A longtime skeptic of the renewable fuel standard, Cramer supports the administration on year-round sales of the higher-ethanol E-15 fuel. But he remains wary of having EPA set a broader, permanent mandate for renewable fuel, saying the current ones should be allowed to expire in 2022.

On EPW, Cramer would have a role in helping write a long-discussed, bipartisan infrastructure package. Aside from traditional investments in roads and highways, he says, any deal should contain money for pipelines and other energy infrastructure.

He said he also wants provisions included in any infrastructure deal that would streamline environmental and other permitting to help speed construction.

Cramer’s other committee assignments are Armed Services; Banking, Housing and Urban Affairs; Budget; and Veterans’ Affairs.

His slot on the military panel will allow him to weigh in on Defense Department environmental cleanup costs and the limits of environmental and natural habitat protections on military bases and training ranges.

Former North Dakota Democratic Sen. Byron Dorgan, who also moved directly from the House to the Senate, expects many of Cramer’s energy priorities will remain unchanged as he switches chambers.

"It’s not a big transition because from a state where there is one congressman, you are working on the same issues," said Dorgan, who noted Cramer, like Heitkamp, is likely to be a major booster of all energy sources in the state from oil to wind power.

A long climb

Kevin Cramer. Photo credit: Cramer/Flickr
Cramer campaigning in 2012. | Cramer/Flickr

Cramer, 58, spent nearly three decades in politics and lost three House races before making it to the Senate.

A North Dakota native, he was a GOP wunderkind, becoming the state’s youngest-ever Republican Party chairman at 30.

He made important contacts in that role, getting to know another young state GOP director in South Dakota, future Senate Whip John Thune.
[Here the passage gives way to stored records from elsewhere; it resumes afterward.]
Simulation summary

- low-density amorphous InGaZnO₄ (4.75 g/cm³) with one O atom replaced by N, on a threefold-coordinated O site with Ga (1.83, 1.85 Å) and Zn (1.90 Å) neighbors in the pristine host: r2SCAN (remark: a learned potential made the glass; not checked against measurements, and a related check on crystals missed; one site in one model; includes a lasting rearrangement of the glass; in a larger cell the conduction band may take its electrons) E(1+/1−) - E_VBM 0.82 eV
- molybdenum (Mo) (space group Im3̄m), Pt substitutional: RPBE + defect scattering theory residual resistivity increase per at.% of defects, dilute limit 7.00 μΩ cm per at.%
- amorphous In-Ga-Zn-O (In:Ga:Zn = 2:1:1), O atom (neighbours Ga at 1.92 Å (which has 5 O), In at 2.08 Å (6 O), In at 2.11 Å (6 O)), melt-quench model no. 4, without defects: r2SCAN ΔSCF (remark: not checked against measurements; a learned potential made the glass) EB(O 1s) − ⟨EB(O 1s, defect-free film)⟩ -0.58 eV
- clean Si(001)-(2×1) surface, εxx = εyy = −3.0%, reaction SiH2Cl2(g) → SiHCl2* + H* (dissociative adsorption) at the two atoms of one dimer (bare Si and bare Si), surface cell area 2.22 nm²: HSE06-D3(BJ)//r2SCAN+rVV10 (remark: not checked against measurements) E_ads of the unreacted molecule (negative = bound) -0.65 eV, reaction energy with the separated reactants as the zero of energy, to the product -2.48 eV
- amorphous In-Ga-Zn-O (In:Ga:Zn = 1:3:2), O atom (bonded to 1 In, 2 Ga and 1 Zn; 3.96 Å from the defect) at an O vacancy holding one H (charge +1; as H on metal; the missing O was bonded to 1 Ga and 3 Zn; nearest metals Ga at 1.7 Å, Zn at 2.1 Å, Zn at 2.1 Å, Zn at 2.3 Å and Ga at 3.0 Å): r2SCAN (remark: such values missed their lab check; a learned potential made the glass) C_Q (e²qQ/h) of ¹⁷O 4.02 MHz, asymmetry parameter η of the electric field gradient tensor 0.34
- wurtzite GaN (space group P63mc), Rh on Ga's site, in its lowest form at each charge: HSE06 (remark: not checked against measurements) relaxation volume at charge +1, Fermi level at the top of the valence band 3.1 Å³, ΔV_rel (q = +1, EF = EC) 9.2 Å³, strain derivative of the defect formation energy, dE_f/dε, for biaxial tension in the (001) plane, q = +1, EF at the VBM -130 meV/%, strain sensitivity of the defect formation energy under [100] uniaxial tensile stress, signed minimum over orientations (q = +1, Fermi level at VBM) -88 meV/%, maximum strain derivative of the defect formation energy over orientations, uniaxial tension along [100], charge state +1, Fermi level at the VBM -22 meV/%
- copper (Cu) (space group Fm3̄m), Al solute–vacancy exchange jump into a neighboring Cu site, jump distance 2.53 Å, fractional displacement (0, 0.5, 0.5): LAK + a wind-force scattering model (remark: the same calculation in r2SCAN missed its lab check) electron-wind parameter K = ρZ_wind for I ∥ jump vector, counted negative when the wind drives the atom along the electron flow -154 μΩ cm
- elementary step CCHCHCC* + * → CCHCHC* + C* on Ir(211): non-spin-polarized r2SCAN+rVV10//rev-vdW-DF2 in VASP (remark: the same calculation in rev-vdW-DF2 missed its lab check; these minima needn't be the lowest) Ea (forward, from the last local minimum before the TS) 1.001 eV, ETS − E(local minimum just after the TS) 0.091 eV
- surface decomposition of HCHO* to HCO* + H* on the Si termination of CoSi₂(111): RPBE//rev-vdW-DF2 ETS − EIS, with the adsorbed reactant as initial state 0.63 eV, transition-state energy referenced to the vapor-phase reactant 0.11 eV
- organosilicate glass (SiCOH) with one methyl group to each Si (modelled as Si22C22O33H66), one Xe atom, at one cell's bottleneck, centred 1.53 Å from the nearest atom of the undisturbed glass, closest contact Xe to H 2.87 Å: PBE0-D3(BJ) on r2SCAN+rVV10 geometries (remark: not checked against measurements; the glass is a bond-switching model; what the saddle joins is unconfirmed; one of the path's saddles is unconfirmed, so the barrier may be too low; a lower path may be missing; the top is approximate, as no saddle converged) activation energy of permeability (peak of the lowest-barrier path across the glass, gas-phase reference) 0.37 eV, activation energy for diffusion, from the most stable site to the top of the easiest path through the glass 0.55 eV
- gaseous Zr(iPr)(OMe)3, name: isopropyltrimethoxozirconium: ωB97X-D3(BJ) E_ZPE 5.902 eV
- ZrO₂:Sb (Pca2₁, 12.5% cation-site substitution, 3.12% of O sites vacant for charge balance), 0 GPa, Zr₂₈Sb₄O₆₂ quasirandom supercell, single configuration, single domain, 1-axis on the long axis, 3-axis on the polarization vector as defined from cubic fluorite: r2SCAN+rVV10 C33 (clamped-ion) 397 GPa
- otherwise H-passivated Ge(110) surface, reaction NH3(g) → NH2* + H* (dissociative adsorption) at two bonded surface atoms (bare Ge and bare Ge), surface cell area 1.36 nm²: HSE06-D3(BJ)//r2SCAN+rVV10 with a ωB97M-V cluster correction (remark: r2SCAN+rVV10 missed its lab check on barriers) Ea (relative to the adsorbed state) 1.75 eV, ETS − E(separated reactants) 0.50 eV, Ea,rev 1.75 eV
- the gas-phase dissociative ionization e⁻ + C2H4 → C2H3 + H⁺ + 2 e⁻, parent molecule: ethylene: PBE0-D3(BJ)//ωB97X-D3(BJ) thermodynamic threshold (T = 0 K) 18.19 eV
- clean GaN(10-10), neutral Al atom on Ga's site, 1.32 nm² cell: r2SCAN+rVV10 Bader charge of the Al atom (in the top atomic layer) 2.43 e, Bader charge of the Al atom (in the second atomic layer) 2.50 e, Bader charge of the Al atom (in the third atomic layer) 2.49 e, Bader charge of the Al atom (in the fourth atomic layer) 2.50 e, Bader charge of the Al atom (in the sixth atomic layer) 2.50 e
- Cu substituting for Al at the coincidence interface of Al3Sc(111) with Ti-terminated TiN(111), one solute atom per 0.87 nm², matched at 1:4 surface cells, rotated by 0°, TiN strained by -3.4% and -3.4%: RPBE (remark: the same calculation in r2SCAN missed its lab check; an idealized interface, with no sites tried inside the TiN; the conductor would break within itself first) Rice-Wang change in cleavage work per impurity atom (negative when embrittling), impurity left on the Al₃Sc side of the cleaved interface 0.26 eV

Cramer also ferried Bob Dole around the state, met the Bush family and earned a reputation for attacking Democrats with relish.
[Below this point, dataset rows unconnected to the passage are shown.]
DFT results

[r2SCAN meta-GGA] Ti6NbAl5 (P2/m, no. 10), under 8 GPa pressure: density of states N(E) averaged over approximately E_F ± 0.4 eV = 0.722 states/eV per atom
[PBEsol+D3] C20H20AsF6O4S12 (P-1): density of states N(E) averaged over approximately E_F ± 0.4 eV = 0.073 states/eV per atom
[rSCAN] Al2B4SbAs5 (Cm, no. 8): density of states N(E) averaged over approximately E_F ± 0.4 eV = 0.119 states/eV per atom
[DFT-LDA] Zn3HfRh8 (P3m1, no. 156): density of states N(E) averaged over approximately E_F ± 0.4 eV = 0.744 states/eV per atom
[r2SCAN meta-GGA] ScAl2GeNO (R-3m, no. 166): density of states N(E) averaged over approximately E_F ± 0.4 eV = 0.454 states/eV per atom
[r2SCAN meta-GGA] Sc8Au6CdIn (C2/m): density of states N(E) averaged over approximately E_F ± 0.4 eV = 0.727 states/eV per atom
[vdW-DF-cx] Sr2PdPt5Al4 (Cmmm) (remark: doubtful): density of states N(E) averaged over approximately E_F ± 0.4 eV = 0.257 states/eV per atom
[r2SCAN meta-GGA] YPtSiGe (Cmcm, no. 63): density of states N(E) averaged over approximately E_F ± 0.4 eV = 0.275 states/eV per atom, ΔE vs. C2/m order = -50.93 meV/atom
[TM] PuTl3 (Pm-3m, no. 221): density of states N(E) averaged over approximately E_F ± 0.4 eV = 1.800 states/eV per atom, largest single-site spin moment (m_max) = 5.499 μB
[DFT-LDA] Ba2Mg6Si2Ge (Ima2, no. 46): density of states N(E) averaged over approximately E_F ± 0.4 eV = 0.387 states/eV per atom
[r2SCAN-L] LaPt2Ge2 (I4/mmm, no. 139), in the UPt2Ge2 lattice: density of states N(E) averaged over approximately E_F ± 0.4 eV = 0.657 states/eV per atom
[DFT (PBEsol)] NiCu10Al3 (P3m1), at 16 GPa (remark: doubtful): density of states N(E) averaged over approximately E_F ± 0.4 eV = 0.379 states/eV per atom
[WC] TiCoSi (Pnma, no. 62): density of states N(E) averaged over approximately E_F ± 0.4 eV = 0.761 states/eV per atom
[HSE12s] Mn3Fe2IrSi6 (C2/m, no. 12): density of states N(E) averaged over approximately E_F ± 0.4 eV = 0.250 states/eV per atom
[DFT (PBEsol)] Ti3Nb2V2N7 (R3m, no. 160), under 5 GPa pressure: density of states N(E) averaged over approximately E_F ± 0.4 eV = 0.555 states/eV per atom
[GFN1-xTB (tight binding)] TaW3S4Se4 (Imm2, no. 44): density of states N(E) averaged over approximately E_F ± 0.4 eV = 0.443 states/eV per atom
[DFT (PBEsol)] Nb12O29 (C2/m), -1.6% biaxial strain in the (100) plane: density of states N(E) averaged over approximately E_F ± 0.4 eV = 0.177 states/eV per atom, strain energy per atom = 6.299 meV/atom, mean in-plane stress σ_∥ (positive = tensile) = -4.490 GPa
[r2SCAN+rVV10] ScGeTe4 (Cmc21), at 6 GPa: density of states N(E) averaged over approximately E_F ± 0.4 eV = 0.359 states/eV per atom
[r2SCAN meta-GGA] Ti2FeAuCo2Al2 (P-4m2, no. 115), +1.5% equibiaxial strain in (001): density of states N(E) averaged over approximately E_F ± 0.4 eV = 0.425 states/eV per atom, near-E_F spin polarization = 10.51 %, largest single-site spin moment (m_max) = 1.486 μB
[HSE06 hybrid DFT] HfSn3S7Te (P3m1, no. 156): density of states N(E) averaged over approximately E_F ± 0.4 eV = 0.106 states/eV per atom
[r2SCAN+D3(BJ)] TiMo3Se6Te2 (Imm2, no. 44), +0.75% equibiaxial strain in (010): density of states N(E) averaged over approximately E_F ± 0.4 eV = 0.425 states/eV per atom, strain energy per atom = 1.143 meV/atom, mean in-plane stress σ_∥ (positive = tensile) = 1.290 GPa
[DFT (PBEsol)] Pd4Cu3Ga (Cmmm), Cmmm order with 42% unlike pairs: density of states N(E) averaged over approximately E_F ± 0.4 eV = 0.266 states/eV per atom, ΔE vs. I4/mmm order = 5.828 meV/atom
[r2SCAN meta-GGA] Y5Ge2O12 (C2/m, no. 12), uniaxial [100] strain of -2.4%: density of states N(E) averaged over approximately E_F ± 0.4 eV = 0.669 states/eV per atom, strain energy per atom = 5.167 meV/atom, uniaxial stress (tension positive) = -5.194 GPa
[WC] Fe5Co6Ga (Cmmm, no. 65), shear strain of +2.25% between the [001] and [010] directions: density of states N(E) averaged over approximately E_F ± 0.4 eV = 0.779 states/eV per atom, near-E_F spin polarization = -57.25 %, largest single-site spin moment (m_max) = 2.740 μB
[DFT-LDA] MgFeIr (Imma, no. 74), moments alternating up-down-up-down: density of states N(E) averaged over approximately E_F ± 0.4 eV = 1.062 states/eV per atom, largest single-site spin moment (m_max) = 1.786 μB, ΔE vs. the FM-start solution = 62.71 meV per Fe atom
[r2SCAN meta-GGA] TiWNi2Si2 (P21/m, no. 11), under 10 GPa pressure: density of states N(E) averaged over approximately E_F ± 0.4 eV = 0.570 states/eV per atom
[r2SCAN meta-GGA] CoPt4Ge3 (I4/mmm, no. 139): density of states N(E) averaged over approximately E_F ± 0.4 eV = 0.427 states/eV per atom, maximum zone-centre vibrational frequency of the computational cell = 209.2 cm-1, largest single-site spin moment (m_max) = 1.933 μB
[r2SCAN meta-GGA] Mn5Rh (Cmmm, no. 65): density of states N(E) averaged over approximately E_F ± 0.4 eV = 0.663 states/eV per atom, Voigt–Reuss–Hill shear modulus = 64.18 GPa, modulus of elasticity (Hill average) = 157.8 GPa, largest single-site spin moment (m_max) = 3.955 μB, Voigt-Reuss-Hill Poisson ratio ν_VRH = 0.229, v_L (polycrystal) = 4.982 km s⁻¹
[r2SCAN meta-GGA] HfCuGa (Pnma, no. 62): density of states N(E) averaged over approximately E_F ± 0.4 eV = 0.569 states/eV per atom
[r2SCAN meta-GGA] L12 Ni3Ge (Pm-3m): density of states N(E) averaged over approximately E_F ± 0.4 eV = 0.642 states/eV per atom
[DFT (PBEsol)] PtNi (R-3m, no. 166), ferromagnetic (0001) planes stacked antiferromagnetically: density of states N(E) averaged over approximately E_F ± 0.4 eV = 1.782 states/eV per atom, largest single-site spin moment (m_max) = 0.425 μB, total energy relative to the FM-initialised calculation = 46.33 meV per Ni atom; vs experimental value: Ni0.5Pt0.5 (alloy, Fm-3m): ordered moment 0.28 μB (for Ni, magnetic diffuse neutron scattering)
[OFR2] manganese aluminum boride MAB phase, magnetic ordering: UUD: density of states N(E) averaged over approximately E_F ± 0.4 eV = 0.508 states/eV per atom, near-E_F spin polarization = 18.24 %, largest single-site spin moment (m_max) = 0.370 μB; vs experimental value: Mn2AlB2 (Cmmm): ordered moment 0.71 μB (for Mn, at 1.6 K, by neutron diffraction)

"There was a Fargo Forum [newspaper story] that started out, ‘When Kevin Cramer looks in the mirror, Lee Atwater looks back,’" Cramer recalled, with some glee at the decades-old comparison to President George H.W. Bush’s famously combative campaign manager.
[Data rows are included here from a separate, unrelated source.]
PET-OMat-S (machine-learned potential) run on ordered Hf₀.₅Ti₀.₅Cr₂ [Pmma, No. 51], superlattice with 2/2 periodicity finished: bulk modulus K = 194 GPa
PBEsol run on Sc₄SnGeS₂ [P2/m, No. 10], superlattice with 1/1 periodicity finished: volumetric mass density = 4.690 g cm⁻³, average nearest-neighbor distance = 2.603 Å, lattice parameter a = 6.179 Å, cell parameter along the b axis = 3.573 Å, length of lattice vector c = 7.294 Å, ∠(a, c) of the conventional cell = 106.9 °
PBEsol run on vanadium ruthenium zinc silicide (V₂Ru₄ZnSi) [P4/mmm, No. 123], superlattice with 1/1 periodicity finished: formation energy from the elements = -0.5 eV atom⁻¹
HSE06 run on Sc-Cu compound Sc₃Cu₂ [P3̄m1, No. 164] finished: density of states within about 0.4 eV of the Fermi energy = 0.581 states/eV per atom
PBEsol run on CoPt2Al2 [Imm2] finished: density of states within about 0.4 eV of the Fermi energy = 0.720 states/eV per atom
MACE-MPA-0 (machine-learned potential) run on MgNbFe2 [Fm-3m] finished: volume = 14 A^3/atom
HSE06 run on platinum boride (Pt₂B) [Pnnm, No. 58] finished: calculated E_gap = 0.0 eV
PET-MAD-S 1.6 (machine-learned potential) run on InAl₂NAsP [Pm, No. 6], superlattice with 1/1 periodicity finished: bulk modulus K = 88 GPa
PBEsol run on SrY2S4 [P2/m] finished: calculated E_gap = 1.4 eV; vs experiment: SrY2S4 (orthorhombic, Pnma): band gap = 3.1 eV
PBEsol run on cobalt gallium germanide (CoGaGe) [Pnma, No. 62] finished: volume = 14 A^3/atom
r²SCAN run on ordered Mg₂.₅Cd₂.₅Y [Pmmm, No. 47], superlattice with 1/1 periodicity finished: density of states within about 0.4 eV of the Fermi energy = 0.477 states/eV per atom
MACE-MPA-0 (machine-learned potential) run on barium tantalum niobium oxide (Ba₂TaNbO₆) [Pmma, No. 51], superlattice with 2/2 periodicity finished: polycrystalline shear modulus in the Voigt-Reuss-Hill approximation = 73.79 GPa, isotropic Young's modulus in the Voigt–Reuss–Hill (VRH) scheme = 191.5 GPa, isotropic Poisson ratio (VRH) = 0.298, longitudinal sound velocity v_l (polycrystalline) = 5.841 km s⁻¹, polycrystalline transverse sound velocity = 3.134 km s⁻¹, Θ_D (elastic) = 429.8 K
HSE06 run on niobium vanadium carbide (NbVC₂) [P4/mmm, No. 123], superlattice with 1/1 periodicity finished: density of states within about 0.4 eV of the Fermi energy = 0.386 states/eV per atom
PBEsol run on wolframite-type magnesium molybdate finished: formation energy from the elements = -2.4 eV atom⁻¹; vs experiment: MgMoO4 (C2/m): formation enthalpy = -329.9 kcal/mol (298 K)
LAK run on Cr₂Co₂SiGe [P3̄m1, No. 164], superlattice with 2/2 periodicity finished: calculated E_gap = 0.0 eV
PET-OMat-S (machine-learned potential) run on Ni4AlGaSi2Ge4 [P1], 2 + 2 superlattice finished: formation energy from the elements = -0.3 eV atom⁻¹
r²SCAN run on Pt-Au-Al compound PtAuAl [Cmme, No. 67], superlattice with 2/2 periodicity finished: bulk modulus K = 171 GPa
RPA@r2SCAN run on CeS2 [Fm-3m] finished: formation energy from the elements = -2.0 eV atom⁻¹; vs experiment: CeS2 (phase not stated): formation enthalpy = -153.9 kcal/mol (298 K)
r²SCAN run on V-Ni-Pd compound V₂Ni₃Pd₃ [Pmmn, No. 59], superlattice with 2/2 periodicity finished: volumetric mass density = 9.786 g cm⁻³, average nearest-neighbor distance = 2.491 Å, lattice parameter a = 3.710 Å, cell parameter along the b axis = 7.537 Å, length of lattice vector c = 7.248 Å, average distance between Ni and its 12 nearest neighbours = 2.560 Å
r²SCAN run on Ta-Mo-Co-Rh compound TaMoCoRh [Pmmm, No. 47] finished: density of states within about 0.4 eV of the Fermi energy = 0.827 states/eV per atom
r²SCAN run on lanthanum gold oxide (LaAuO₃) [Ama2, No. 40] finished: volume = 15 A^3/atom; vs experiment: LaAuO3 (Pbcm): volume = 15.02 Å³/atom (diffraction)
PBEsol run on MoBO₄ [I4̄, No. 82] finished: total magnetic moment per atom = 0.2 μB/atom
r²SCAN run on FeCo2Zn [Fm-3m] finished: total magnetic moment per atom = 1.4 μB/atom
PET-OMat-S (machine-learned potential) run on Ir-Co-Ni compound IrCo₄Ni [C2, No. 5] finished: volume = 12 A^3/atom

DFT results

According to MACE-MPA-0 (machine-learned potential), As_{In}^× in orthorhombic InGa2As3 (Pmm2, orthorhombic) (24-atom cell, from the pure elements) has a formation energy of 1.32 eV. At the DFT-HSE06 level, a neutral In vacancy (next to 1 N) in In3Ga3N4As2 (Cm) (36-atom cell, from the pure elements) (remark: doubtful: it includes the strain energy of another functional's geometry) shows a formation energy of 0.34 eV. According to PET-OMAD-S (machine-learned potential), Ca_{Ga}^× (8-fold site) in tetragonal CaIrGa3 (I4mm, tetragonal) (25-atom cell, from the pure elements) has a formation energy of 0.73 eV. At the OFR2 level, V_{W}^× in tetragonal WFeIr2 (P4/mmm, tetragonal) (32-atom cell, from the pure elements) (remark: doubtful: it includes the strain energy of another functional's geometry) shows a formation energy of 1.96 eV. According to MACE-MPA-0 (machine-learned potential), B_{i}^× in tetragonal Ba7Bi3O2 (I4/mmm, tetragonal) (24-atom cell, from the pure elements) has a formation energy of 1.93 eV. At the DFT-r2SCAN level, V_{Hf}^× in hexagonal Be2Hf (P6/mmm, hexagonal) (36-atom cell, Hf-rich) shows a formation energy of 4.84 eV. At the PET-OMat-S (machine-learned potential) level, V_{As}^× (site 1 of 3) in monoclinic ordered InP0.5As0.5 (Pm, monoclinic) (24-atom cell, from the pure elements) shows a formation energy of 2.14 eV. At the PET-MAD-S 1.6 (machine-learned potential) level, V_{Ta}^× (8-fold site) in tetragonal Ta8W (I4/mmm, tetragonal) (27-atom cell, W-rich) shows a formation energy of 2.64 eV. According to DFT-HSE06, a neutral Mg vacancy in SrMgPdZn (R3m) (32-atom cell, from the pure elements) (remark: doubtful: it includes the strain energy of another functional's geometry) has a formation energy of 1.01 eV. According to AM05, a neutral Ba vacancy in BaMgAl2Si (Imm2) (25-atom cell, from the pure elements) (remark: doubtful: it includes the strain energy of another functional's geometry) has a formation energy of 3.03 eV. At the MS-B86bl level, V_{In}^× (site 2 of 4) in triclinic ordered In0.8Ga0.2P0.4Sb0.6 (P1, triclinic) (30-atom cell, from the pure elements) (remark: doubtful: it includes the strain energy of another functional's geometry) shows a formation energy of 2.96 eV. According to r2SCAN+rVV10, a neutral V-on-Mn antisite in TiV2Mn (Immm) (36-atom cell, from the pure elements) has a formation energy of 0.73 eV. At the DFT-HSE06 level, V_{O}^× (site 12 of 12) in monoclinic CdGa5Al5O16 (Cm, monoclinic) (27-atom cell, from the pure elements) shows a formation energy of 4.89 eV. At the r2SCAN+SOC level, a neutral Ge vacancy in Ba2CuGeSi2 (Fmmm) (24-atom cell, from the pure elements) (remark: doubtful: it includes the strain energy of another functional's geometry) shows a formation energy of 2.29 eV. According to rev-vdW-DF2, a neutral In-on-Sb antisite (4-fold site) in Ca2Pd4InSb3 (P-4m2) (30-atom cell, from the pure elements) (remark: doubtful: it includes the strain energy of another functional's geometry) has a formation energy of -0.16 eV. At the MS1 level, V_{N}^× in rhombohedral Li4ZnN2 (R-3m, rhombohedral) (28-atom cell, from the pure elements) (remark: doubtful: it includes the strain energy of another functional's geometry) shows a formation energy of 2.12 eV. According to DFT-r2SCAN, a neutral In vacancy in KInH (R-3m) (24-atom cell, from the pure elements) has a formation energy of 1.88 eV. According to DFT-r2SCAN, V_{Mo}^× (next to 5 Se and 1 Te) in monoclinic TaMo3Se7Te (Cm, monoclinic) (24-atom cell, from the pure elements) (remark: doubtful: it includes the strain energy of another functional's geometry) has a formation energy of 4.41 eV. At the PET-OMat-S (machine-learned potential) level, a neutral Sn vacancy in CsRbSn2O3 (R-3m) (28-atom cell, from the pure elements) shows a formation energy of 3.46 eV. At the r2SCAN+SOC level, V_{In}^× (site 1 of 2) in orthorhombic In2NAs (Pmc21, orthorhombic) (32-atom cell, from the pure elements) shows a formation energy of 3.79 eV. According to BEEF-vdW, V_{Pd}^× in hexagonal SrPd3CuB (P6/mmm, hexagonal) (36-atom cell, from the pure elements) (remark: doubtful: it includes the strain energy of another functional's geometry) has a formation energy of 1.99 eV. According to DFT-HSE06, Ga_{In}^× (next to 4 Sb) in tetragonal ordered In0.8Ga0.2As0.4Sb0.6 (I-4m2, tetragonal) (30-atom cell, from the pure elements) (remark: doubtful: it includes the strain energy of another functional's geometry) has a formation energy of -0.05 eV. At the DFT (LDA) level, V_{F}^× in elpasolite Cs2NaBiF6 (Fm-3m, cubic) (30-atom cell, from the pure elements) (remark: doubtful: it includes the strain energy of another functional's geometry) shows a formation energy of 5.52 eV. At the PET-OMat-S (machine-learned potential) level, V_{Zn}^× (site 1 of 2) in hexagonal CaZnGe (P-6m2, hexagonal) (36-atom cell, from the pure elements) shows a formation energy of 1.13 eV.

Cramer served in two top state economic and tourism jobs in the 1990s, while making two failed runs for the House against Democratic Rep. Earl Pomeroy in 1996 and 1998.

He was urged to make those races by then Rep. Dick Armey (R-Texas), a North Dakota native who was a close friend of Cramer’s father. He also lost a primary race for the seat in 2010.

Cramer’s ties to energy were solidified when he was first appointed by then-Gov. Hoeven to serve out an unexpired term on the Public Service Commission in 2003 and then later was elected to a full six-year term.

Hoeven said EPW is a good fit for Cramer given the near-decade he spent on the commission learning the ins and outs of energy regulation.

"He understands there is role for regulation to make sure things get done right, while at the same time encouraging investments that will develop new sources of energy," said Hoeven, who adds Cramer is "very open and very candid" but also understands government and how to bring people together.

The Public Service Commission position would put Cramer in contact with Continental Resources Inc. CEO Harold Hamm, who would later oversee the raising of hundreds of thousands of dollars from the energy industry for his Senate race.

Cramer said it was the billionaire oilman as much as anyone who convinced him to take on Heitkamp after opting to stay in the House.

With Trump very popular in North Dakota, Cramer aligned himself with the White House and rode to the largest margin of victory (11 points) over a Senate incumbent of any challenger in 2018. He laughed recalling how Trump delighted in taking credit at a Senate GOP caucus luncheon early this year for helping Cramer win the seat.

Cramer still talks to Trump with some regularity, joking the president’s calls come at any time. But he added, "He doesn’t lobby me because he knows I am with him on most big issues that matter."